SUPPLIED PASSAGE Block Start

On Wed, Dec 11, 2013 at 7:26 AM, Dfr <deflexor@yandex.ru> wrote:
>
> Thank you, this clears thing to me.
>
> I currently has all stuff wrapped in Variants because it is structure parsed from xml (or json), and it could be for example map of Something[string], where Something could be string or array or another map, and also this all nested few levels deep. I'm new to D and maybe there is better solution exists how to represent such structure ?

For JSON, since the range of types is quite limited, different solutions exists, that depend on what kind of code you prefer:

- Having a JSONNode type (a struct, or a class) with a 'type' field
(say, a string), that would store whether it's a JSON string, an array
of other JSON elements, or a map of JSON elements.
Since the range of JSON types is limited, you could have an external
enum (enum JSONType {String, Array, Map, ... }) and have you JSONNode
contain a member of this kind.
External code could then check this field to act accordingly.

SUPPLIED PASSAGE Block End

◆ **TASK STATEMENT**
In the thread excerpt about representing JSON structures in D, what is the name of the external enum suggested in the reply?

SUPPLIED MATERIAL Block Start

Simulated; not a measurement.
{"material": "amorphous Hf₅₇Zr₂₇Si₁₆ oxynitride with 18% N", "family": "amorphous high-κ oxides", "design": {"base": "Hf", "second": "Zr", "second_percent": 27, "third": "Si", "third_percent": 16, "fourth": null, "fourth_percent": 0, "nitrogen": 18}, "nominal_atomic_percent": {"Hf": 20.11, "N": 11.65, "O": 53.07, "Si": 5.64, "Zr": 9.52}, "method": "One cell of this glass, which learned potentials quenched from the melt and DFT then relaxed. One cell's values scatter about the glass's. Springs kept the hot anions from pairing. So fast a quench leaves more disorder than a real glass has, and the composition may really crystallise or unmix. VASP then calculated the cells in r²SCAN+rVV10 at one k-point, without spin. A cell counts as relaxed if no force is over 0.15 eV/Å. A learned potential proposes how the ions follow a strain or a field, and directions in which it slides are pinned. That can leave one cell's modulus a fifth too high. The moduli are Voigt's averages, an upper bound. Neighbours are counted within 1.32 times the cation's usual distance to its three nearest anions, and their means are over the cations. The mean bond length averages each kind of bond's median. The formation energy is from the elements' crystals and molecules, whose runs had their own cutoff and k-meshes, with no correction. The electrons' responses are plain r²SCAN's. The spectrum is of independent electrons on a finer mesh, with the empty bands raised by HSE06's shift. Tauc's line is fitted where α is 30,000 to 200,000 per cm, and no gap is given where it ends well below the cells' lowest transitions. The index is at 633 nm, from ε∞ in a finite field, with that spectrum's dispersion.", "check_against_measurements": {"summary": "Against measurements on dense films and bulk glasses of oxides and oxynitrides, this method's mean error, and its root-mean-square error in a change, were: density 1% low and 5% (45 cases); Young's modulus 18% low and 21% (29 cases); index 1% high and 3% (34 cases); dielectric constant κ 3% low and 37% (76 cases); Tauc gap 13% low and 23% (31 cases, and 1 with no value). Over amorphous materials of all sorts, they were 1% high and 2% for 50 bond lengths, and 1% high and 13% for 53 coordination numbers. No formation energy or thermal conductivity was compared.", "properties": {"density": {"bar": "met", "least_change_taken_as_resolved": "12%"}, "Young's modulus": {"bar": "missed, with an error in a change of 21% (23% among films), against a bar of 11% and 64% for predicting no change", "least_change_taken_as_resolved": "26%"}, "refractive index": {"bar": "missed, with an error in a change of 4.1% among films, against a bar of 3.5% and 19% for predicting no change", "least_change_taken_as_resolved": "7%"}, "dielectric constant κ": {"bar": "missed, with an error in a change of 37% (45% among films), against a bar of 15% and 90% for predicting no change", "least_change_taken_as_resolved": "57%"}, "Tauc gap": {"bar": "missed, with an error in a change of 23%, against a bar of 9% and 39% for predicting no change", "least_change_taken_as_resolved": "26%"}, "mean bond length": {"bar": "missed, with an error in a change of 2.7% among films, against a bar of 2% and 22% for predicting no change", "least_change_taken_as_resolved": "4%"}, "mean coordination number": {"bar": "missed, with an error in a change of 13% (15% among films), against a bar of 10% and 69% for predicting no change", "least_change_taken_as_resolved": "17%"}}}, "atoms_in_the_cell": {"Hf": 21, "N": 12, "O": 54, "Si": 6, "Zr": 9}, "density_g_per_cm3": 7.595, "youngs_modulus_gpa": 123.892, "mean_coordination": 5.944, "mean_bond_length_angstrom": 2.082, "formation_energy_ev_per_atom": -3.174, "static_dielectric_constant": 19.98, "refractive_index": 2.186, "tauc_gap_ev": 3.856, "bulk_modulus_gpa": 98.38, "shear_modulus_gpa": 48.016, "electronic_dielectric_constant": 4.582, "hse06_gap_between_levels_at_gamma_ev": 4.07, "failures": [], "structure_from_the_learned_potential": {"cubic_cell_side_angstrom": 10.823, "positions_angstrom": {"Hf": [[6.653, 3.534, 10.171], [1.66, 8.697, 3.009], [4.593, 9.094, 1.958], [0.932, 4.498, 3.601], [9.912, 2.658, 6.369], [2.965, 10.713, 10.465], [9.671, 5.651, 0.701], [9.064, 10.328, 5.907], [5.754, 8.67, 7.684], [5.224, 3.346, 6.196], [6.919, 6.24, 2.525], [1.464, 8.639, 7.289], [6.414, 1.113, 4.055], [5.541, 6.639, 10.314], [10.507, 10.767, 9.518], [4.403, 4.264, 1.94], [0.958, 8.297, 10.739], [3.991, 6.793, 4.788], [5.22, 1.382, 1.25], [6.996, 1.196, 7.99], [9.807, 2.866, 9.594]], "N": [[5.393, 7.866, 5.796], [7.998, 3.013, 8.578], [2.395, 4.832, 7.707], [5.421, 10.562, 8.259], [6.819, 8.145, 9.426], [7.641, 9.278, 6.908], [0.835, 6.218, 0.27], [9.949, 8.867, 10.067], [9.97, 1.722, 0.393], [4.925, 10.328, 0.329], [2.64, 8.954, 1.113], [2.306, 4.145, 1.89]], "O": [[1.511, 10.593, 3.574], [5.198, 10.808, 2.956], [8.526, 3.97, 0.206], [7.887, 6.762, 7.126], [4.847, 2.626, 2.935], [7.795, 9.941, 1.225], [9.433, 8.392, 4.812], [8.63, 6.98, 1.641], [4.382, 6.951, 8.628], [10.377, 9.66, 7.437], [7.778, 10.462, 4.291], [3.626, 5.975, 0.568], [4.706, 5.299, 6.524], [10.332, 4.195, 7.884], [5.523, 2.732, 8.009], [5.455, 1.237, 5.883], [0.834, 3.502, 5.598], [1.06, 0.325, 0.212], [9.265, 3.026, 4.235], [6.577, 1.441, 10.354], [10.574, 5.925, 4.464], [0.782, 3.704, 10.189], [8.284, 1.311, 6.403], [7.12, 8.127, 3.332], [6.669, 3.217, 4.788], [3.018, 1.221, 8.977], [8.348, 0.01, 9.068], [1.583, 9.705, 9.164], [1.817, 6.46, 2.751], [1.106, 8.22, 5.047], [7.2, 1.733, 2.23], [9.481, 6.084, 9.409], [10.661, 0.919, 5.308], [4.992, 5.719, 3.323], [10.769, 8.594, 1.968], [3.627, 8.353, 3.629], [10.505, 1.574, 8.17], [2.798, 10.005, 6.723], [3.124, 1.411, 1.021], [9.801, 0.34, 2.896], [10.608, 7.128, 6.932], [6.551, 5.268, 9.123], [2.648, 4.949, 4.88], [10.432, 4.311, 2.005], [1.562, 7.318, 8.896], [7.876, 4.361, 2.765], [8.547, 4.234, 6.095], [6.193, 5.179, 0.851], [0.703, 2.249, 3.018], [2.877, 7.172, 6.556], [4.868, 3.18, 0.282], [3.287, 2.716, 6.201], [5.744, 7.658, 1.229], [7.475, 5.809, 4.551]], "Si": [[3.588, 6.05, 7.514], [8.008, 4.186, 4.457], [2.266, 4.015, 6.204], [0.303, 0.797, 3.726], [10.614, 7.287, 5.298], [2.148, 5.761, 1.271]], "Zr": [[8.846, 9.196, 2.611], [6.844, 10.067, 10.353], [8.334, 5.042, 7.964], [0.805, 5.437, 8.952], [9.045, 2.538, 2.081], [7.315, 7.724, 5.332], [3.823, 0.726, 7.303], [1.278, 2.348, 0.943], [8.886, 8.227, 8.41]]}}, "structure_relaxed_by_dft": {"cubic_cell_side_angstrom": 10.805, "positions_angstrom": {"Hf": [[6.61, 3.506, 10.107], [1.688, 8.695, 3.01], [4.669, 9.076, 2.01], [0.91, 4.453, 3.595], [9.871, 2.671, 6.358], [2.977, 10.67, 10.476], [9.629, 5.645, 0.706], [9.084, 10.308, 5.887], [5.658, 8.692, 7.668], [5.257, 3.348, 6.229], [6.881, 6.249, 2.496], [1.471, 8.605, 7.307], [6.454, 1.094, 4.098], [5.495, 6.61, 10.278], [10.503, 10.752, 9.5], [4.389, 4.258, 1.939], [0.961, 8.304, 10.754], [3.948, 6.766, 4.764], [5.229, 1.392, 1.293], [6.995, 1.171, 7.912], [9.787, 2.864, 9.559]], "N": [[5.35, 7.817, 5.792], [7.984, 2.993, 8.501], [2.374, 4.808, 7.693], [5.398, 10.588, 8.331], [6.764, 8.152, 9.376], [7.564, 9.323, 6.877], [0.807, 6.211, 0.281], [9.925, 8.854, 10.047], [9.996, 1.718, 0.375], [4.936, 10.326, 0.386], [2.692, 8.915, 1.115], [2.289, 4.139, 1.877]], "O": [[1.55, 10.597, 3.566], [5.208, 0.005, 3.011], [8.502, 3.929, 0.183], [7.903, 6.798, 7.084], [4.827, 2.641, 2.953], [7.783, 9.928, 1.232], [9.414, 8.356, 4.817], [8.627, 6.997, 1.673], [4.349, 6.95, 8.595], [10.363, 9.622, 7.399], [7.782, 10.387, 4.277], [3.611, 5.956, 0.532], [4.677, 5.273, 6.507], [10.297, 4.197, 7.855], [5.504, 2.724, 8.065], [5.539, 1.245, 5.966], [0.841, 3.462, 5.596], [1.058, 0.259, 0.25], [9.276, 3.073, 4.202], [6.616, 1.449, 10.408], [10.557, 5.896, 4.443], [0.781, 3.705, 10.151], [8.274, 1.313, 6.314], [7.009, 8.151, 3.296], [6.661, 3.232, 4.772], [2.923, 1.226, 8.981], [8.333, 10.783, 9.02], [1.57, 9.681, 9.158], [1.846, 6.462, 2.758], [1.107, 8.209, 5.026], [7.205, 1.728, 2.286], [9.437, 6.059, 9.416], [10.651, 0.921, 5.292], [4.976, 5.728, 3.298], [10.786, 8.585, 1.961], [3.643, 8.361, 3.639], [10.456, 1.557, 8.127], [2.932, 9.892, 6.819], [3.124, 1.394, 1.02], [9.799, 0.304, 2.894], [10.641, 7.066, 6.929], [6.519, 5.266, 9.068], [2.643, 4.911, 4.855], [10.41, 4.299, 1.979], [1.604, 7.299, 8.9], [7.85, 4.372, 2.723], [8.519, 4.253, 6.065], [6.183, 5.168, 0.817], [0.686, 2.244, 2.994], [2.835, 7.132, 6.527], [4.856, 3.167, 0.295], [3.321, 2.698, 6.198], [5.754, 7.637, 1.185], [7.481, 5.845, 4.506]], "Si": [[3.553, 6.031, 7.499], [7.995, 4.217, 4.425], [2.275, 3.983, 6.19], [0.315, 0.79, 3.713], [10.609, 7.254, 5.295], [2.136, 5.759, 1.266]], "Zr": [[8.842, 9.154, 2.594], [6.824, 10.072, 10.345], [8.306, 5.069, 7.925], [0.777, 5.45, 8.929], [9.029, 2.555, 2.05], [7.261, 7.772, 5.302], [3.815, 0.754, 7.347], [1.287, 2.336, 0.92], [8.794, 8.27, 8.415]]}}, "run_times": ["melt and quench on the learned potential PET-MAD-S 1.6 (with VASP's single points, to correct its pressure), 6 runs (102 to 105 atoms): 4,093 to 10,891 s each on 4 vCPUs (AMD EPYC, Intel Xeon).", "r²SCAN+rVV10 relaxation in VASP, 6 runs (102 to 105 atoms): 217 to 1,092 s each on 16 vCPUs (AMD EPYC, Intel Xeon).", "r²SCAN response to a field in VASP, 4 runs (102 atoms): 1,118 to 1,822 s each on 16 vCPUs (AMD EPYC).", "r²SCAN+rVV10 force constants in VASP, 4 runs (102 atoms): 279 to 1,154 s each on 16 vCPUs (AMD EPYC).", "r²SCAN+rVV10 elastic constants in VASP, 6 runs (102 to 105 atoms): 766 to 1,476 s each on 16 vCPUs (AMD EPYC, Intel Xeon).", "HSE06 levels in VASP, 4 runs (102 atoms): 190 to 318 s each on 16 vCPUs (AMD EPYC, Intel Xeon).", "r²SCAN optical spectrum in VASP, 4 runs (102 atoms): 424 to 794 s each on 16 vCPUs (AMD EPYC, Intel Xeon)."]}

SUPPLIED MATERIAL Block End

◆ **EXPECTED ANSWER**
JSONType